He says, “I want people to feel comfortable here. I want the kids to see that life will put challenges in front of you, but it’s how you respond to those challenges.”

The year prior to opening his barbershop, Conley had the opportunity to groom Snoop Dogg when the rapper was recording his 16th studio album, Bible of Love. The album was a collaboration with some of gospels’ biggest voices so Snoop’s evangelist mother could finally listen to her son’s music. Conley says, “Actually, our very first meeting was years back when I was in Japan at his concert, we almost got in a fight. This time around, we had better heads and we got along well.”   

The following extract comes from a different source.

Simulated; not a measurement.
{"material": "amorphous Si₃N₄", "defect": "Na in place of Si", "method": "These results are calculated by density functional theory, in the hybrid HSE06 unless a key names another functional. The film is modelled by 6 periodic cells, with no surface, which were chosen from 32 for a low energy, a wide gap and few dangling bonds. First learned NEP potentials quenched them from the melt at about 20 K/ps and a chosen density, with springs against gas molecules, and the learned PET-MAD-S 1.6 annealed those. r²SCAN then aged each by keeping whichever of over 100 local disturbances lowered it, and r²SCAN+rVV10 relaxed it to zero stress. Plain r²SCAN then relaxed its atoms once more. Each site is a random Si atom of a cell. The film only relaxes about the defect, and isn't melted or annealed with it, so an impurity that was there during growth may be bonded otherwise. Our plane-wave PAW DFT code relaxed each charge at fixed volume and spin, first in r²SCAN (500 eV) from distorted starts and from the neighbouring charges' structures, and then in HSE06 (450 eV) from the best of those, at Γ. Spin–orbit coupling and zero-point motion are left out. Charged cells have Kumagai and Oba's correction, and vertical levels that of Gake et al., both in our own code, with the film's dielectric constants from perturbation theory in r²SCAN, at Γ in one to three of its cells.", "known_error": "In our tests, mostly on vacancies, H and main-group guests in oxides and nitrides, a site's thermodynamic level in HSE06 moved by 0.05 eV in VASP at the same structures (root mean square), by 0.2 in a cell four times as large, and by 0.2 with 60% more starts, which moved a mean of six sites by 0.1. Most hardly moved, and a few by 1 eV or more. Those starts moved HSE06's vertical levels by 0.4 eV, and formation energies in both HSE06 and r²SCAN by 0.2, apart from two sites in Si₃N₄. Where we compared them, HSE06's gaps of such cells lay from about 1.5 eV under measured ones (SiO₂ and AlN) to about 1 over (Nb₂O₅), so whether a level near an edge is in a real film's gap isn't settled.", "check_against_measurements": "We found no measured level of an identified defect in an amorphous nitride. In HSE06, eleven vertical levels in amorphous oxides were 0.9 eV from measured absorption, photoemission and detrapping energies (root mean square), which misses our bar of 0.6, though an absorption also has the attraction that these leave out. The error in a change was 1.2 eV, against 2.1 for predicting none. HSE06's thermodynamic levels in two silicate glasses failed against redox potentials in melts: under 80% of pairs were in order, and changes were worse than predicting none. A melt compensates each charge and these cells don't, and the errors follow the defect's charge, by about 1 eV for each unit.", "definitions": "A level is the Fermi level at which two relaxed charges are equal in energy, whatever barrier lies between them. A vertical level keeps the atoms of its first charge, and has no attraction between electron and hole. Each method's edges are its own highest filled and lowest empty levels of the same cell with nothing added. They can be tail states, and they and the film's own traps can lie on the miscoordinated atoms that a fast quench leaves. U is the level at which a charge gains an electron less that at which it loses one. It is given only at sites where every carrier is on or beside the defect, and the spin on the Na changes in both steps with no bond between anions made or broken, so its mean needn't be the difference of the mean levels. A carrier counts as spread if under about half of it lies in a sphere of 15 atoms' volume. So small a cell can't hold a shallow, hydrogen-like state. A state with no unpaired electron is spin-restricted. Each method has its own state of each charge, which is the lowest that it found, except that one with a spread carrier has to be 0.7 eV lower to count, and one with a carrier trapped elsewhere 0.5 eV. Charges that weren't tried can be lower, as the film itself can trap further carriers. A bond is any contact within 0.45 Å of the covalent radii's sum that no third atom bridges at over 80°. Formation energies have the Fermi level at the method's own valence edge, and exchange atoms with bcc Na and Si. They leave out what the glass itself gained, where undoing the defect shows a gain. If the Na held all the change, its formal valence would be the charge plus 4.", "charges_tried": ["−1", "−2", "−3"], "sites": 6, "levels": [{"charges": "−1/−2", "above_valence_edge_in_hse06_ev": {"mean": 2.09, "standard_deviation": 0.76, "sites": 6}, "below_conduction_edge_in_hse06_ev": {"mean": 2.12, "standard_deviation": 0.68, "sites": 6}, "above_valence_edge_by_site_in_hse06_ev": [3.48, 2.18, 1.41, 1.67, 1.54, 2.25], "above_valence_edge_where_all_carriers_are_on_or_beside_the_defect_in_hse06_ev": {"mean": 2.4, "standard_deviation": 0.77, "sites": 4}, "above_valence_edge_in_r2scan_ev": {"mean": 1.31, "standard_deviation": 0.76, "sites": 6}, "notes_on_hse06": ["At 4 of the 6 sites the spin changes on the atoms beside the Na, and hardly on the Na itself.", "At 1 of the 6 sites a carrier lies mainly on the film's atoms beyond the defect's first neighbours at charge −2, in a trap that the film has anyway or that the defect made.", "At 1 of the 6 sites a carrier lies mainly on the film's atoms beyond the defect's first neighbours at charge −1 and −2, in a trap that the film has anyway or that the defect made."]}, {"charges": "−2/−3", "above_valence_edge_in_hse06_ev": {"mean": 2.25, "standard_deviation": 0.48, "sites": 6}, "below_conduction_edge_in_hse06_ev": {"mean": 1.96, "standard_deviation": 0.4, "sites": 6}, "above_valence_edge_by_site_in_hse06_ev": [3.19, 2.16, 1.86, 2.14, 2.05, 2.07], "above_valence_edge_where_all_carriers_are_on_or_beside_the_defect_in_hse06_ev": {"mean": 2.39, "standard_deviation": 0.54, "sites": 4}, "above_valence_edge_in_r2scan_ev": {"mean": 1.67, "standard_deviation": 0.44, "sites": 6}, "notes_on_hse06": ["At 4 of the 6 sites the spin changes on the atoms beside the Na, and hardly on the Na itself.", "At 2 of the 6 sites a carrier lies mainly on the film's atoms beyond the defect's first neighbours at charge −2, in a trap that the film has anyway or that the defect made."]}, {"charges": "−1/−3", "above_valence_edge_in_hse06_ev": {"mean": 2.17, "standard_deviation": 0.61, "sites": 6}, "below_conduction_edge_in_hse06_ev": {"mean": 2.04, "standard_deviation": 0.53, "sites": 6}, "above_valence_edge_by_site_in_hse06_ev": [3.34, 2.17, 1.64, 1.9, 1.8, 2.16], "above_valence_edge_where_all_carriers_are_on_or_beside_the_defect_in_hse06_ev": {"mean": 2.24, "standard_deviation": 0.65, "sites": 5}, "above_valence_edge_in_r2scan_ev": {"mean": 1.49, "standard_deviation": 0.6, "sites": 6}, "notes_on_hse06": ["At 1 of the 6 sites a carrier lies mainly on the film's atoms beyond the defect's first neighbours at charge −1, in a trap that the film has anyway or that the defect made."]}], "vertical_levels": [{"from_charge": "−2", "to_charge": "−1", "above_valence_edge_in_hse06_ev": {"mean": 0.68, "sites": 1}, "below_conduction_edge_in_hse06_ev": {"mean": 3.76, "sites": 1}, "above_valence_edge_by_site_in_hse06_ev": [0.68, null, null, null, null, null], "notes_on_hse06": ["At 5 of the 6 sites there is no value, as a carrier lay away from the defect, the orbital nearest the gap wasn't the defect's, the changed state wasn't found on it, or a calculation failed. The mean leaves such sites out."]}, {"from_charge": "−2", "to_charge": "−3", "above_valence_edge_in_hse06_ev": {"mean": 3.83, "standard_deviation": 0.53, "sites": 4}, "below_conduction_edge_in_hse06_ev": {"mean": 0.42, "standard_deviation": 0.46, "sites": 4}, "above_valence_edge_by_site_in_hse06_ev": [4.58, 3.5, null, 3.81, null, 3.41], "notes_on_hse06": ["At 1 of the 6 sites it lies within the conduction band.", "At 2 of the 6 sites there is no value, as a carrier lay away from the defect, the orbital nearest the gap wasn't the defect's, the changed state wasn't found on it, or a calculation failed. The mean leaves such sites out."]}, {"from_charge": "−3", "to_charge": "−2", "above_valence_edge_in_hse06_ev": {"mean": 1.43, "standard_deviation": 0.45, "sites": 4}, "below_conduction_edge_in_hse06_ev": {"mean": 2.81, "standard_deviation": 0.39, "sites": 4}, "above_valence_edge_by_site_in_hse06_ev": [2.11, 1.24, null, 1.16, null, 1.2], "notes_on_hse06": ["At 2 of the 6 sites there is no value, as a carrier lay away from the defect, the orbital nearest the gap wasn't the defect's, the changed state wasn't found on it, or a calculation failed. The mean leaves such sites out."]}], "states_in_hse06": [{"charge": "−1", "sites_by_where_its_carriers_lie": {"on or beside the defect": 5, "some trapped elsewhere in the film": 1}, "sites_where_it_is_the_lowest_of_the_charges_tried_somewhere_in_the_gap": 6, "sites_by_unpaired_electrons": {"0": 5, "2": 1}, "sites_by_element_with_most_spin": {"N": 1}, "sites_with_a_new_bond_between_anions": {"N–N": 5}, "the_guests_spin_and_bonds_are_of": "the 5 of these sites with no carrier elsewhere", "bonds_of_the_added_Na": {"N": {"mean_number": 4.6, "mean_length_angstrom": 2.33}}, "formation_energy_in_r2scan_ev": {"mean": 7.29, "standard_deviation": 0.8, "sites": 6}}, {"charge": "−2", "sites_by_where_its_carriers_lie": {"on or beside the defect": 4, "some trapped elsewhere in the film": 2}, "sites_where_it_is_the_lowest_of_the_charges_tried_somewhere_in_the_gap": 3, "sites_by_unpaired_electrons": {"1": 6}, "sites_by_element_with_most_spin": {"N": 6}, "the_guests_spin_and_bonds_are_of": "the 4 of these sites with no carrier elsewhere", "spin_on_the_added_Na_where_the_state_has_unpaired_electrons": {"mean": 0.01, "standard_deviation": 0.01, "sites": 4}, "bonds_of_the_added_Na": {"N": {"mean_number": 4.5, "mean_length_angstrom": 2.26}}, "formation_energy_in_r2scan_ev": {"mean": 8.6, "standard_deviation": 1.13, "sites": 6}}, {"charge": "−3", "sites_where_it_is_the_lowest_of_the_charges_tried_somewhere_in_the_gap": 6, "sites_by_unpaired_electrons": {"0": 6}, "bonds_of_the_added_Na": {"N": {"mean_number": 4.5, "mean_length_angstrom": 2.27}}, "formation_energy_in_r2scan_ev": {"mean": 10.28, "standard_deviation": 1.44, "sites": 6}}], "film": {"cells": 6, "atoms_in_a_cell": {"N": 64, "Si": 48}, "atoms_of_all_its_cells_by_number_of_bonds_in_r2scan": {"N": {"2": 9, "3": 355, "4": 20}, "Si": {"4": 277, "5": 11}}, "density_in_r2scan_rvv10_g_per_cm3": 3.07, "static_dielectric_constant_in_r2scan": 8.51, "electronic_dielectric_constant_in_r2scan": 4.21, "gap_in_hse06_ev": 4.21, "gap_in_r2scan_ev": 3.29, "cells_found_to_trap_one_hole_stably_with_nothing_added_in_hse06": "6 of 6", "level_of_that_hole_above_valence_edge_in_hse06_ev": {"mean": 0.37, "standard_deviation": 0.08, "sites": 6}, "cells_found_to_trap_one_electron_stably_with_nothing_added_in_hse06": "6 of 6", "level_of_that_electron_above_valence_edge_in_hse06_ev": {"mean": 3.05, "standard_deviation": 0.23, "sites": 6}}, "run_times": ["a batch of r²SCAN relaxations in our DFT code, 68 runs (112 atoms): 10 to 492 s each on 16 vCPUs (AMD EPYC).", "a batch of HSE06 relaxations in our DFT code, 42 runs (112 atoms): 21 to 551 s each on 16 vCPUs (AMD EPYC).", "a batch of HSE06 single points in our DFT code, 4 runs (112 atoms): 98 to 212 s each on 16 vCPUs (AMD EPYC)."]}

The two West Coast OGs also bonded with their shared grief. Conley’s mother passed away on February 11, 2020, bringing his six years as a round the clock caretaker to an end. In addition to cutting Snoop’s hair, Conley also took care of Snoop’s mother, Beverly Green-Broadus’s, coif. In October of 2021, Snoop’s mother passed away. Devastated, Snoop asked Conley how it felt to grieve.

Conley shares, “Being a barber, I’m fortunate to have great relationships. Sometimes you talk, sometimes you just need to listen and be there as a fellow human being.” 

An Author Is Born

Aside from being the owner of Barberism the Shoppe, family man, educator for Andis and celebrity barber, Conley is also an author. He penned two children's books to help encourage youths. 


My Dad Is Just a Barber follows the journey of Donnie as he learns how to navigate through his feelings and dealing with low self-esteem and self-doubt. His father is the local barber who provides life wisdom along with impeccable grooming. The story enforces the role of barbers and barbershops to a community. 


The Bullheaded Bully sees the transition of fourth grader Billy, who has troubling and bullying behaviors. With the guidance and empathy from his teacher and classmates, Billy grows into a kind and well-liked young man. The story provides helpfuls skills and tools to handle similar situations. 

His barbering skills will take Conley to Super Bowl 56, when Snoop Dogg is slated to be in the half time show at SoFi Stadium in Los Angeles February 13, 2022.